Madeline Hinrichs

 My paintings combine two realities—South Netherlandish unicorn tapestries and dated Midwestern interiors—that are both easy to tell apart because they do not belong together, and integrated because they coexist convincingly in the same space. Through careful collage, a distant past is blended into a time that is still familiar to us. While my paintings encompass large interiors and narratives, my embroideries hone in on smaller, more intimate subjects. Since embroidery has the stigma of being a homemaker’s hobby, I work from source material that rejects this stereotype.

Griffin Goodman

 Utilizing the iconography of youth culture, popular branding, logos, and celebrity personalities, Griffin Goodman’s paintings and drawings present a complex devotion to self-styled identity and the contemporary phenomenon of digital narcissism. Through their free-form juxtapositions of appropriated imagery sourced from popular culture and art history, the artist creates bricolages that speak to both the hyper-layered construction of Photoshop files and the densely packed metaphoric structure of pop art.

Hana Yilma Godine

 As an artist, I pay attention to the commonalities between people and the relationships they have with their environment. My artistic motivations and decisions draw from what I know and what I don’t, my own rational and intuitive observations, and preexisting visual and written languages.
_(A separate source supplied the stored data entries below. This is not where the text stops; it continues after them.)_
Machine-learning estimates for materials that may not exist:

We ran ML-r2SCAN+U on RbUI6 (C2) and found that its distance to the next conduction band of its spin is 0.01 eV.

When Nb2NiRhO5 (Cc, #9) is calculated with ML-r2SCAN+U, the distance to the next conduction band of its spin is 0.09 eV.

We ran ML-DFT-r2SCAN on Ce5Te2S3Cl2F3 (Cmcm) and found that its distance to the next conduction band of its spin is 0.02 eV.

When KV3O8 (Pnma) is calculated with ML-r2SCAN+U, the distance to the next conduction band of its spin is 0.01 eV.

When Co2TaAsO6 (P-3, #147) is calculated with ML-r2SCAN+U, the distance to the next conduction band of its spin is 0.07 eV.

When CuMg14NiO16 (Pmmm, #47) is calculated with ML-DFT-r2SCAN, the distance to the next conduction band of its spin is 2.87 eV.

I think about painting as a space that mediates time and place, bringing together people from a globalized world and reconciling the past, present, and future into one unified form. Figures are central to my compositions.

Emma Gerigscott

 That first layer is a howl, a yip, a cackle in the soft morning light. I didn’t sleep well in that log cabin on the alkaline lake. The yellows poured into the room, I saw the sunrise twelve days in a row. Coyotes moaned outside all night, or maybe that was the wind? Give me peace, I wanted to feel I belonged in my skin. I was the one that wanted to exude golden light. These dogs emerged from the darkness. I watched them party all night long, and I heaved a sigh, my ribs extending out into the world and coming back in to my gut.

Renée Estée

 To capture fragments, from here to there—a vibrant collection of figures—a poetic rumination—year after year, into the hundreds of years—all of our worlds (the journey through and beyond)—how does it feel to exist in a space that hits pause?

Jonah Elijah

I negotiate and celebrate the concept of being Black with my narratives, exploration of identity, portraiture, and language. Through abstraction, representation, and assemblage I use my memories to depict the experience of being raised in a predominantly Black neighborhood. My hope is that these scenes from my journey provide nostalgia for the viewer. When it comes to innovation, I’m always in search of new ways to bring my ideas to life. Currently, I have been dissecting sneakers and attaching them in my pieces to help the viewer walk in my shoes.

Damien H. Ding

 I think of painting not only as images but also as objects that act as sources of devotion and reflection. My paintings are about the struggle often experienced in attempts to articulate emotions and to provide a source through which these emotions can be felt. My attempts trapeze around the gaps in half-remembered experiences and the nearness of ideas typically seen as diametrically opposed and separate. These gaps and anti-dualistic ideas manifest in experiences of devotion, fetish, and intimacy.

Sam Dienst

 My visual language is born out of the common domestic landscape and the elements within those spaces that express a specific emotional resonance for/to/on me. Bodies, household objects, food, and nature all fuse together inside the composition to emphasize the complexity and interdependence of objects, all of which form the subjective experience I call reality. It is through the use of a vast array of color in the two-dimensional plane of tapestry that the boundaries of these forms become increasingly entangled.

Nicole Davis

 My current practice uses discarded textiles assembled to evoke personal, ancestral, and cultural memory as a form of sustenance and resistance within the patriarchal, capitalist, white supremacist societal structures we currently live in. I choose to use castaway and discarded materials in the making of art objects to serve as a metaphor for the people and things that exist on the margins of society. Reclaiming that which has been disposed of and/or rejected and highlighting its beauty and richness helps to recenter my orbit around humanness as opposed to maleness, greed, and whiteness.

Camilla Marie Dahl

 Caught somewhere between romanticism, cynicism, and comedy, my work contemplates hubris, humility, and our human tendency to view the world through hierarchical structures. Set in my rural childhood town, these paintings explore the strange yet familiar intersections between the manmade and the organic, where the desire to contain, control, and optimize seems at odds with an inherent appreciation and yearning for the natural. And with these works, I seek to encourage a championing of humility over ego.